Peter Frampton has revealed the impressive career achievement that “scared the shit out of” him.

It was 1976 when Frampton finally broke through as a solo success on the back of his electrifying live double album, Frampton Comes Alive! During a recent appearance on The Bob Lefsetz Podcast, the guitarist recalled conversations with his manager, Dee Anthony, which took place as Comes Alive was climbing the charts.

“Dee made two phone calls to me,” Frampton explained. “One, I was totally ecstatic about and the second one scared the shit out of me.”

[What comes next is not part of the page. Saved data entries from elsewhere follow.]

Compound	Space group	System	Method	Surface energy γ [J m⁻²]
Ag11 Sr1 Zn1	C2/m	(20-1) face	ML-r²SCAN	0.9
Ba1 I8 Na6	Fm-3m	(100) face	ML-r2SCAN+rVV10	0.2
Al2 Ga3 Sc1	P-3m1	(01-12) face	ML-r²SCAN	0.9
C2 Ti3 V1	Imma	(010) face	ML-r²SCAN	2.4
FeZn2Ga	I4/mmm	(001) surface	ML-r²SCAN	1.3
Lu3 Nb4 Os6 Ru2 Y1	Pmm2	(110) face	ML-r2SCAN+rVV10	2.7
Cu1 Ni2 Y6	P-62m	(11-20) face	ML-PBEsol	1.1
Ce3AuSn	Pnma	(013) surface	ML-r2SCAN+rVV10	1.1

# Learned estimates of DFT results for known or invented materials

Mn₄Rh₃Pt (Immm) by ML-r2SCAN meta-GGA → ρλ along the most favorable axis 10.9 ×10⁻¹⁶ Ω m²
NaEu₃Ti₄O₁₂ (Pm) by ML-r2SCAN meta-GGA → ρλ along the most favorable axis 77 ×10⁻¹⁶ Ω m²
Cd₃Ni₂Al₃ (Cmcm) by ML-r2SCAN meta-GGA → ρλ along the most favorable axis 12.3 ×10⁻¹⁶ Ω m²
Hf₄InN₂S (P6̄m2) by ML-r2SCAN meta-GGA → ρλ along the most favorable axis 14.0 ×10⁻¹⁶ Ω m²
Ca₂Sc₃InPd₃ (I4₁/amd) by ML-r2SCAN meta-GGA → ρλ along the most favorable axis 19.0 ×10⁻¹⁶ Ω m²
LaFe₂ (P6₃/mmc) by ML-r2SCAN meta-GGA → ρλ along the most favorable axis 17.2 ×10⁻¹⁶ Ω m²
Zr₃PtB (Imma) by ML-r2SCAN meta-GGA → ρλ along the most favorable axis 16.3 ×10⁻¹⁶ Ω m²
SrRu3Sb3 (P63/m) by ML-r2SCAN meta-GGA → ρλ along the most favorable axis 14.6 ×10⁻¹⁶ Ω m²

# Values estimated by a neural network for real and hypothetical materials (not calculations)

| formula | space group | system | method | remark | result |
|---|---|---|---|---|---|
| Pt2TlSe3 | P-3m1 | F-on-Se substitution | ML-DD-RSH-CAM | further charges may be stable | transition level above valence band (+1/0) 0.3 eV |
| InP/In0.5625Ga0.4375As0.8125Sb0.1875 grown on InP(001) | - | - | ML-HSE06 + SOC | this method failed a lab check | hole barrier from the first layer into the second -0.7 eV |
| V4Ni6GePd | P-1 | - | ML-r2SCAN meta-GGA | - | bulk modulus 203 GPa |
| MgGeO3 | Cmcm | interstitial S atom, at the allowed chemical potentials that minimize its formation energy | ML-r²SCAN with HSE06 band edges | further charges may be stable | formation energy with Fermi level in mid gap 5.6 eV |
| Au2Rb5Fr5I4Cl4 | Pmm2 | - | ML-r²SCAN+rVV10 | - | bulk modulus 14 GPa |
| Ba3Zn8Ag2Pt3 | P4/mmm | - | ML-r2SCAN meta-GGA | - | plasma frequency 3.8 eV |
| Pb0.53125Ge0.46875/SiGe (Ge fraction 0.25) grown on Si0.03125Ge0.96875(110) | - | - | ML-HSE06 + SOC | this method failed a lab check | hole barrier from the first layer into the second 0.9 eV |
| Ni4LaSe8 | R-3m | - | ML-r2SCAN meta-GGA | - | formation energy -0.6 eV/atom |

READ MORE: How Peter Frampton Finally Hit With 'Frampton Comes Alive!'

The first, joyous moment came when the manager told Frampton his album had reached No. 1. “Then it seemed like the next day -- but I'm sure it was a couple of months later -- he called me again and said, you've just broken Carol King's Tapestry sales record. You're now the biggest ever selling record in America and Canada.”

While most artists would be over the moon to hear such news, Frampton’s reaction was quite different.

“The pit of my stomach just fell out," the rocker admitted. "I didn't want to know that. I didn't want to be the biggest. I would have preferred it was at number two. I'd have preferred that it didn't sell as much as Tapestry because now the spotlight is on me. Like myself, I'm putting the spotlight on me. It's now made it so much more difficult to come up with another album. I did not want to.”

Frampton Went Against His Gut on Follow-up Album

Frampton was pressured to quickly release another album to capitalize on the success of Comes Alive. Conversely, the rocker wanted to take his time and create something he was proud of.

“The Eagles don't dash into the studio every five minutes,” Frampton noted. “They've had a handful of studio records as opposed to what you think they've had, but they don't go near the studio until they've got you know, ten number one hits because the reason is they can't stand each other, so they better have some good music to go in there.”

READ MORE: Why Peter Frampton's 'I'm in You' Was Doomed to Fail

“I went against my gut,” Frampton continued, explaining why he caved to pressure and released I’m in You in 1977. The LP initially sold well before cratering. “It [was] horrible,” the guitarist admitted, though not unexpected. "I've got to be honest: It's not as if I didn't know that was going to happen, because I didn't like what I just put out.”